I don't think for a minute Elon believes Trump would have lost anyway. 

I think he's bullshitting because he's holding one hell of a hot potato in his hands right now.

Look what he wrote here:

With rare exception?

Rare exception?

Heh.

Like the FBI in weekly meetings with Twitter admins to do nasty stuff to Twitter users, or the FBI's infiltration of Twitter with a mole who helps rig elections and hides and deletes evidence of FBI wrongdoing?

:) 

Elon's playing the game. His public role is "objective businessman" who is profit-oriented and above all the politics. And I see this--in this context--as a role, not a belief system.

Even further, that is the best role to play to disinfect Twitter from all the nasty shit the intelligence community did with it.

As Elon said elsewhere, he is not suicidal. I think he knows he's playing with some nasty people. And that role helps a little.
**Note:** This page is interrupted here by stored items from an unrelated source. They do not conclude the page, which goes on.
DFT results

1. AgHgS [C2/m]: r2SCAN+rVV10 shear modulus of elasticity 8 GPa, elastic modulus (E) 22 GPa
With DFT (PBE), we obtain for HfW3O8 [P1] (remark: doubtful: the cell and its end members may not have kept one structure) an energy relative to the composition-weighted average of HfO2 and WO2 in their P21/c forms of 70.30 meV atom⁻¹.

compound  space group  system  measured  method  remark  result
Y3ScC2Se2  #156  (11-20) face, 3.7 Å thick layer  -  r2SCAN  -  ionization potential (IP) 3.70 eV
CoCu intermetallic  #160  -  -  EAM (force field)  -  elastic stiffness coefficient c44 49.49 GPa; VRH Poisson's ratio 0.315
francium chromium selenide FrCrSe2  #160  (11-20) face, 5.8 Å thick layer  -  r²SCAN+SOC  -  highest spin moment of any atom 3.388 μB; largest absolute orbital contribution to an atom's magnetic moment 0.008 μB
lanthanum chromium oxide  #167  -  LaCrO3 (Pnma): ordered moment = 2.45 μB (for Cr, 4.2 K)  HSE06  not the ground state  highest spin moment of any atom 2.807 μB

It allows him to throw a pork chop or two to the beast at the door.

I say let's give Elon a bit of flexibility while he is in drain the swamp mode. Instead of looking at what he says, look at what he does. When there is a discrepancy, take what he does as the better indicator of his true intentions.
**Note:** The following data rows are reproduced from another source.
DFT results

We ran MN12-SX on CdS (P63mc) and found that its calculated largest Eg near the Fermi energy is 1.990 eV and its calculated ε(lowest unoccupied) − ε(highest occupied) is 1.990 eV. In experiments on CdS (phase not stated), the band gap is 2.47 eV (hexagonal, 6mm symmetry).

When a free-standing 2D crystal of InAgP2Se6 (P-31c) (4-layer stack) is calculated with HSE06+D3, the average nearest-neighbour interatomic distance is 2.310 Å, the thickness t measured between outermost atomic centres is 23.80 Å and the mean interlayer d-spacing is 6.755 Å.

We ran DFT (r2SCAN) on As on the Ge site (site 8 of 9) in ordered Ge0.5625Si0.4375 (Cm) (1/18 substitution) and found that its substitution energy E_sub is 0.6 eV.

We ran r²SCAN+SOC on InZr3 (P63/mmc) and found that its DOS within ~0.4 eV of EF is 0.886 states/eV per atom.

When the ZnNi4O5(100) surface (C2/m) (t_film = 4.3 Å) is calculated with PBEsol+DMFT (remark: not the ground state), the maximum PM-phase persistent d-shell moment is 1.823 μ_B and the instantaneous d-shell moment (maximum over sites) is 1.883 μ_B.

When a neutral Au vacancy in BaMgAu2Ga (I-4m2) (25-atom cell, from the pure elements) is calculated with mBEEF (remark: doubtful: it includes the strain energy of another functional's geometry), the energy of formation is 1.7 eV.

We ran DFT (r2SCAN) on the SrHOCl(11-20) surface (P63mc) (t_film = 6.2 Å) and found that its γ_surf is 0.5 J m-2.

We ran SCAN+rVV10 on the (110) surface of MgHf2Zr (P4mm) (10.9 Å film) and found that its calculated electronic band gap is 0.0 eV.

We ran DFT (LDA) on a neutral Te vacancy (site 2 of 2) in Bi3Te2Se (P-3m1) (36 atoms/cell) and found that its calculated ε(lowest unoccupied) − ε(highest occupied) is 0.046 eV.

When the Ga3B2NP4(11-20) surface (R3m) (t_film = 5.2 Å) is calculated with DFT (r2SCAN) (remark: doubtful: the gap is so narrow that the bands may be crossed or inverted), the calculated minimum vertical band gap is 0.153 eV.

When the (100) surface of Pd8AuIn2 (C2/m) (13.4 Å film) is calculated with DFT-PBEsol, the γ_surf is 1.6 J m-2.

We ran DFT-PBEsol on the In3Ir2(0001) surface (P-3m1) (t_film = 11.0 Å) and found that its WF is 4.5 eV.

We ran rev-vdW-DF2 on the (100) surface of SrAu3Si2 (C2/m) (7.3 Å film) (remark: doubtful: it includes the strain energy of another functional's geometry) and found that its γ_surf is 0.9 J m-2.

We ran DFT-PBEsol on Cd on the Ga site (4-fold site) in ordered Mg0.5Zn0.5Ga2O4 (R3m) (1/16 substitution) (remark: doubtful: the moment doesn't fit the electron count, so bands are partly filled on this k-mesh) and found that its total magnetization of the cell is 0.887 μ_B and its maximum local spin moment is 0.047 μ_B.

When the In4Ag2PdBa(10-10) surface (R-3m) (t_film = 6.7 Å) is calculated with optPBE-vdW, the WF is 3.8 eV.

When Cu substituting for Mn in V6MnIn (Pm-3) (1 in 4) is calculated with SOGGA11 (remark: doubtful: it includes the strain energy of another functional's geometry), the substitution energy E_sub is 0.5 eV.

When the GaRu2V2(010) surface (Cmcm) (t_film = 10.6 Å) is calculated with hybrid DFT (HSE06) (remark: doubtful: it includes the strain energy of another functional's geometry), the γ_surf is 3.6 J m-2.

We ran DFT-PBEsol on Mg5Rh4Pt (P4/mmm) and found that its volume is 15 A^3/atom.

We ran DFT (r2SCAN) on Rh2Ir3 (I4/mmm) and found that its DOS within ~0.4 eV of EF is 1.069 states/eV per atom.

We ran DFT (r2SCAN) on a neutral N-on-P antisite in InB4N4P (R3m) (40 atoms/cell) and found that its mean outward NN displacement Δr around the defect is -0.202 Å and its maximum host-atom displacement Δr_max is 0.216 Å.

When the CdPbOCl2(010) surface (P21/c) (t_film = 6.0 Å) is calculated with BEEF-vdW, the calculated electronic band gap is 3.6 eV.

When Ru on the Sn site in SnHgCu2Te4 (I-42m) (1/4 substitution) is calculated with hybrid DFT (HSE06), the calculated largest Eg near the Fermi energy is 0.465 eV, the calculated ε(lowest unoccupied) − ε(highest occupied) is 0.465 eV, the total magnetization of the cell is 0.000 μ_B and the maximum local spin moment is 0.007 μ_B.

When the NiVLaP2(100) surface (I-4m2) (t_film = 7.6 Å) is calculated with hybrid DFT (HSE06), the ionization potential is 4.0 eV.

When Fe on the vanadium site (10-fold site) in V3SrO7 (Pmmn) (with 16.7% iron) is calculated with rMGGAC (remark: doubtful), the total magnetization of the cell is 3 μ_B and the maximum local spin moment is 3.989 μ_B.

We ran DFT (r2SCAN) on PtPdAs4 (P21/c) and found that its minimum interatomic distance is 2.416 Å.

When the V3B2(101) surface (P4/mbm) (t_film = 7.9 Å) is calculated with hybrid DFT (HSE06), the DOS within ~0.2 eV of EF is 0.325 states/eV per atom.

We ran hybrid DFT (HSE06) on the CdPb4STe4(11-20) surface (R-3m) (t_film = 8.8 Å) and found that its calculated electronic band gap is 1.6 eV.

We ran MACE-MPA-0 (machine-learned potential) on ordered Mg0.5Zn0.5Se (Cm) and found that its E_f is -1.0 eV per atom.

We ran r²SCAN+D3(BJ) on ordered AuAsSe0.25S0.75 (P1) and found that its volume is 22 A^3/atom.

We ran mBEEF on the PtSeTe(010) surface (C2/m) (t_film = 9.9 Å) and found that its DOS within ~0.2 eV of EF is 0.449 states/eV per atom.

When a neutral Cr vacancy (site 2 of 3) in AlCr7VTa3 (P3m1) (36-atom host supercell, chemical potentials taken from the elemental phases) is calculated with DFT (LDA) (remark: doubtful: it includes the strain energy of another functional's geometry), the energy of formation is 3.2 eV.

When a neutral H interstitial in Hf3PdNiAuAl3 (P3) (27-atom cell, from the pure elements) is calculated with r²SCAN+SOC (remark: doubtful: it includes the strain energy of another functional's geometry), the energy of formation is 0.1 eV.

If you want a Randian reference, think Francisco D'Anconia. 

Francisco lied to scumbags and hung out with them, too.

:) 

My beef with Elon is all that CCP money and government money in general. I mean, he is taking their money and doing great things with it, but it is still blood money.

A left wing singer I once produced (Geraldo Vandré) told me, when I said I did not want to take government money, that I was wrong. He said I should not only take it, but take ALL of it--ALL of it--and do beautiful things with it before they do shit. Because shit is the only thing they know how to do.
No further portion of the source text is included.